- [What you need to do]:
List the four verbs that appear in the line ending "with IBM Power." in the forum thread below on NVIDIA GPU support for Kubernetes on Power.

- [Source document]:
*-*-*

Containers, Kubernetes, OpenShift on Power

Connect, learn, share, and engage with IBM Power.

View Only

Back to discussions

Expand all | Collapse all

NVIDIA GPU support for Kubernetes on Power

1. NVIDIA GPU support for Kubernetes on Power

Like
Yan Zhan
Posted Tue February 14, 2023 04:19 PM

Reply
Hello! I'm looking at enabling NVIDIA GPUs for use in my Power9 Kubernetes cluster. I have some AC922 nodes with NVIDIA Tesla V100 GPUs.

I followed the instructions at GitHub - NVIDIA/k8s-device-plugin: NVIDIA device plugin for Kubernetes until the step "Enabling GPU Support in Kubernetes", when I found that the device plugin image isn't available for ppc64le (https://catalog.ngc.nvidia.com/orgs/nvidia/containers/k8s-device-plugin).

I see there are source codes available on the GitHub repo and I could probably build an image from them; but I thought I would post my issue here and see if you have any experience to share.

Thanks,

Yan

------------------------------
Yan Zhan
------------------------------
2. RE: NVIDIA GPU support for Kubernetes on Power

Like
MANOJ KUMAR
Posted Mon February 20, 2023 12:59 PM

Reply
Hi Yan,

Posting this response from Marvin, since he could not respond directly.

*-*-*

- [Given material]:
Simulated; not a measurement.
{"material": "MoAl5", "space_group": "P6_322 (182)", "method": "Plane-wave PAW DFT in our DFT code, on a perfect, fully ordered crystal, which may really be disordered, or stable only at another pressure or temperature. The main method, r²SCAN, relaxed it at 0 K within its space group, and searched its primitive cell for a lower electronic or magnetic state. Its Fermi surface is in r²SCAN, PBEsol, LAK (the meta-GGA of Lebeda, Aschebrock and Kümmel), HSE06 and r²SCAN with spin–orbit coupling, all from that structure and any moments, with no further search. Spin–orbit coupling is left out unless it's named. The interpolated bands were cut into sheets at a row of energies, for a thermal mean at 295 K, and Chambers's formula was summed over the electrons' semiclassical orbits on them, without magnetic breakdown. Except in any section on phonons, the scattering isn't calculated. Every state is assumed to have either the same mean free path λ or the same relaxation time, whose size then cancels from the weak-field Hall coefficient. In r²SCAN with spin–orbit coupling the sheets are the program's coarser ones, since the run with the usual ones failed.", "definitions": "The Hall tensor R is that of E = (R B) × J, and is negative for electrons. Its mean is a third of its trace. The Hall density is 1/|eR|, from that mean, and counts the carriers only for a single round pocket. ρλ is the resistivity times an equal path, and its mean is that of the mean conductivity. The Hall mobility is the size of the mean R over the mean resistivity, so in an anisotropic metal it mixes directions. It's left out where the anisotropy is extreme, or puts it above the mobility for every choice of axes. The ballistic conductance is per area of the named plane. x lies along a, y in the plane of a and b, and z at right angles to both.", "tests": "Our tests, as shares of a Hall tensor's largest component (or of 0.5e-10 m³/C, if that is more), for assumed scattering: in the main method, finer meshes and sheets moved 4,153 metals' tensors at 0 K by a median 0.2%, nine in ten by 1% or less, and the worst by 56%. Coarser sheets, which stand in where the usual ones fail, moved about 60 mostly small cells' at 295 K by a median of under 1% (the larger ones' by under 2%), and by up to 13%, but for 145% in the most anisotropic. In PBEsol, VASP with BoltzTraP2 repeated 128 cells of up to 8 atoms within a median 3% for equal paths and 5% for equal times, though a tenth were over about 20% off, and the worst 74%. The finer settings moved the mean transverse magnetoresistance at 100 T nm by a median 0.3% of itself and up to 10%, and the coarser ones by up to 7%, where it's over 0.001%. HSE06's k-mesh is twice as coarse as the others', and neither it nor the phonons' meshes were tested.", "lab_check": "Our Hall coefficients missed their lab check, which was fixed beforehand for equal paths. In 15 nonmagnetic compounds at room temperature, two of them silicides and none an aluminide, the main method's differed from the measured ones by a median 61%, with one sign wrong, and 5 of 14 elements' signs were wrong too. For equal times the compounds' differed by 56%, with no sign wrong. With the phonons' own scattering they differed by 39%, with no sign wrong, in the 14 that gave a value. Most of the measurements are of films or were read off figures, and three doubtful ones were left out. Other studies of three of our worst misses, which we looked for only afterwards, differ from those used by up to tenfold and lie nearer to ours, so these figures may overstate our errors up to twofold.", "series": ["The Al–Mo system: Hall coefficients"], "doubts": ["Some of these results are doubtful; see the notes after them."], "with_the_phonons'_scattering": "Its phonons weren't calculated, so its stability is unchecked too.", "Hall_coefficient_at_295_K_for_assumed_scattering_1e-10_m3_C": {"r²SCAN": {"equal_mean_free_paths": {"field along a": -4.86, "field along c": 0.408, "mean": -3.11}, "equal_relaxation_times": {"field along a": -4.0, "field along c": -1.93, "mean": -3.31}}, "PBEsol": {"equal_mean_free_paths": {"field along a": -4.94, "field along c": 0.246, "mean": -3.21}, "equal_relaxation_times": {"field along a": -3.72, "field along c": -2.09, "mean": -3.18}}, "LAK": {"equal_mean_free_paths": {"field along a": -5.07, "field along c": 0.287, "mean": -3.28}, "equal_relaxation_times": {"field along a": -4.18, "field along c": -1.77, "mean": -3.38}}, "HSE06": {"equal_mean_free_paths": {"field along a": -4.01, "field along c": 0.777, "mean": -2.41}, "equal_relaxation_times": {"field along a": -3.75, "field along c": -1.68, "mean": -3.06}}, "r²SCAN with spin–orbit coupling": {"equal_mean_free_paths": {"field along a": -6.29, "field along c": 0.295, "mean": -4.09}, "equal_relaxation_times": {"field along a": -4.92, "field along c": -1.9, "mean": -3.91}}}, "its_mean_for_equal_paths": {"sign": "All 5 methods with a value have it negative, though they share that assumption.", "range_across_methods_1e-10_m3_C": 1.68, "as_percent_of_their_mean_size": 52.0}, "from_that_mean": {"r²SCAN": {"sign": "as of electrons", "Hall_density_1e22_per_cm3": 2.01, "Hall_density_per_atom": 0.304, "Hall_mobility_for_each_nm_of_path_cm2_V_s": 1.22}, "PBEsol": {"sign": "as of electrons", "Hall_density_1e22_per_cm3": 1.94, "Hall_density_per_atom": 0.294, "Hall_mobility_for_each_nm_of_path_cm2_V_s": 1.26}, "LAK": {"sign": "as of electrons", "Hall_density_1e22_per_cm3": 1.9, "Hall_density_per_atom": 0.288, "Hall_mobility_for_each_nm_of_path_cm2_V_s": 1.3}, "HSE06": {"sign": "as of electrons", "Hall_density_1e22_per_cm3": 2.59, "Hall_density_per_atom": 0.391, "Hall_mobility_for_each_nm_of_path_cm2_V_s": 0.926}, "r²SCAN with spin–orbit coupling": {"sign": "as of electrons", "Hall_density_1e22_per_cm3": 1.53, "Hall_density_per_atom": 0.231, "Hall_mobility_for_each_nm_of_path_cm2_V_s": 1.61}}, "by_band_in_r²SCAN_for_equal_paths": {"about": "The bands near the Fermi level, upwards in energy, but for those with next to no part. Two that a screw axis sticks together on a face of the zone count as one.", "bands": [{"percent_of_the_conductivity": 97.5, "part_of_the_mean_Hall_coefficient_1e-10_m3_C": -2.01}, {"percent_of_the_conductivity": 2.5, "part_of_the_mean_Hall_coefficient_1e-10_m3_C": -1.1}]}, "magnetoresistance": {"about": "The rise of the resistivity in a field, in % and to no finer than 0.001, for equal paths. It depends only on the field times the path. A mean is over fields and currents along x, y and z. These values have no lab check.", "transverse_mean": {"r²SCAN": {"100 T nm": 0.68, "1000 T nm": 21.0}, "PBEsol": {"100 T nm": 0.68, "1000 T nm": 21.0}, "LAK": {"100 T nm": 0.67, "1000 T nm": 21.0}, "HSE06": {"100 T nm": 0.65, "1000 T nm": 20.0}, "r²SCAN with spin–orbit coupling": {"100 T nm": 1.8, "1000 T nm": 40.0}}, "longitudinal_mean": {"r²SCAN": {"100 T nm": 0.17, "1000 T nm": 6.4}, "PBEsol": {"100 T nm": 0.17, "1000 T nm": 6.4}, "LAK": {"100 T nm": 0.17, "1000 T nm": 6.4}, "HSE06": {"100 T nm": 0.17, "1000 T nm": 6.6}, "r²SCAN with spin–orbit coupling": {"100 T nm": 0.17, "1000 T nm": 5.1}}, "in_r²SCAN_at_100_T_nm": {"field along x": {"current along x": 0.23, "current along y": 0.49, "current along z": 0.31}, "field along y": {"current along x": 0.49, "current along y": 0.22, "current along z": 0.31}, "field along z": {"current along x": 1.2, "current along y": 1.2, "current along z": 0.069}}}, "Fermi_surface": {"r²SCAN": {"rho_lambda_1e-16_ohm_m2": {"along a": 24.0, "along c": 28.9, "mean": 25.4}, "mean_speed_1e5_m_s": 7.45, "ballistic_conductance_1e15_S_m2": {"(0001)": 0.278, "(10-10)": 0.307, "(11-20)": 0.312, "(10-11)": 0.295}}, "PBEsol": {"rho_lambda_1e-16_ohm_m2": {"along a": 23.7, "along c": 29.6, "mean": 25.4}, "mean_speed_1e5_m_s": 7.0, "ballistic_conductance_1e15_S_m2": {"(0001)": 0.275, "(10-10)": 0.309, "(11-20)": 0.314, "(10-11)": 0.296}}, "LAK": {"rho_lambda_1e-16_ohm_m2": {"along a": 23.7, "along c": 28.7, "mean": 25.2}, "mean_speed_1e5_m_s": 7.61, "ballistic_conductance_1e15_S_m2": {"(0001)": 0.28, "(10-10)": 0.31, "(11-20)": 0.315, "(10-11)": 0.298}}, "HSE06": {"rho_lambda_1e-16_ohm_m2": {"along a": 24.4, "along c": 30.1, "mean": 26.1}, "mean_speed_1e5_m_s": 8.46, "ballistic_conductance_1e15_S_m2": {"(0001)": 0.27, "(10-10)": 0.301, "(11-20)": 0.305, "(10-11)": 0.288}}, "r²SCAN with spin–orbit coupling": {"rho_lambda_1e-16_ohm_m2": {"along a": 23.9, "along c": 29.4, "mean": 25.5}, "mean_speed_1e5_m_s": 7.39, "ballistic_conductance_1e15_S_m2": {"(0001)": 0.275, "(10-10)": 0.307, "(11-20)": 0.312, "(10-11)": 0.295}}}, "at_0_K": {"Hall_coefficient_1e-10_m3_C": {"r²SCAN": {"equal_mean_free_paths": {"field along a": -5.01, "field along c": 0.356, "mean": -3.22}, "equal_relaxation_times": {"field along a": -3.96, "field along c": -1.91, "mean": -3.28}}}, "largest_change_of_a_component_with_finer_meshes_and_sheets_in_r²SCAN": {"equal_mean_free_paths": {"1e-10_m3_C": 0.002, "percent_of_the_largest_component": 0.0}, "equal_relaxation_times": {"1e-10_m3_C": 0.005, "percent_of_the_largest_component": 0.1}}}, "copper_calculated_likewise": {"Hall_coefficient_at_295_K_1e-10_m3_C": {"with_the_phonons'_scattering": {"r²SCAN": -0.399, "PBEsol": -0.389, "RPBE": -0.477}, "equal_mean_free_paths": {"r²SCAN": -0.357, "PBEsol": -0.358, "LAK": -0.35, "HSE06": -0.375}, "equal_relaxation_times": {"r²SCAN": -0.452, "PBEsol": -0.453, "LAK": -0.444, "HSE06": -0.472}}, "transverse_magnetoresistance_at_100_T_nm_percent": {"r²SCAN": 0.027, "PBEsol": 0.027, "LAK": 0.027, "HSE06": 0.028}}, "structure_in_r²SCAN": {"conventional_cell": {"lengths_A": [4.8735, 4.8735, 8.8331], "angles_deg": [90.0, 90.0, 120.0]}, "primitive_vectors_A": [[4.8735, 0.0, 0.0], [-2.4368, 4.2206, 0.0], [0.0, 0.0, 8.8331]], "fractional_sites": [["Mo", 0.3333, 0.6667, 0.25], ["Mo", 0.6667, 0.3333, 0.75], ["Al", 0.0, 0.0, 0.25], ["Al", 0.0, 0.0, 0.75], ["Al", 0.3333, 0.6667, 0.75], ["Al", 0.6667, 0.3333, 0.25], ["Al", 0.6628, 0.0, 0.0], ["Al", 0.0, 0.6628, 0.0], ["Al", 0.3372, 0.3372, 0.0], ["Al", 0.3372, 0.0, 0.5], ["Al", 0.0, 0.3372, 0.5], ["Al", 0.6628, 0.6628, 0.5]]}, "notes_on_the_results": {"doubts": ["In HSE06 the program warned of a possible lower state, with a gap or unpaired spins, though true metals can get that warning too. None was searched for.", "For a field along at least one axis, the Hall coefficient's sign depends on the scattering."]}, "run_times": ["r²SCAN relaxation of the crystal, with a search for lower electronic states, in our DFT code (12 atoms): 144 s on 32 vCPUs (Intel Xeon).", "r²SCAN Fermi sheets at 295 K, with their orbits in a magnetic field, in our DFT code (12 atoms): 53 s on 16 vCPUs (AMD EPYC).", "r²SCAN Fermi sheets at 0 K, with their orbits in a magnetic field, in our DFT code, 2 runs (12 atoms): 27 to 48 s each on 16 vCPUs (AMD EPYC, Intel Xeon).", "PBEsol Fermi sheets at 295 K, with their orbits in a magnetic field, in our DFT code (12 atoms): 22 s on 16 vCPUs (AMD EPYC).", "LAK Fermi sheets at 295 K, with their orbits in a magnetic field, in our DFT code (12 atoms): 39 s on 16 vCPUs (Intel Xeon).", "HSE06 Fermi sheets at 295 K, with their orbits in a magnetic field, in our DFT code (12 atoms): 59 s on 16 vCPUs (Intel Xeon).", "r²SCAN with spin–orbit coupling Fermi sheets at 295 K, with their orbits in a magnetic field, in our DFT code, 2 runs (12 atoms): 76 to 122 s each on 16 vCPUs (AMD EPYC)."]}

*-*-*

- [Result]:
- Connect
- learn
- share
- engage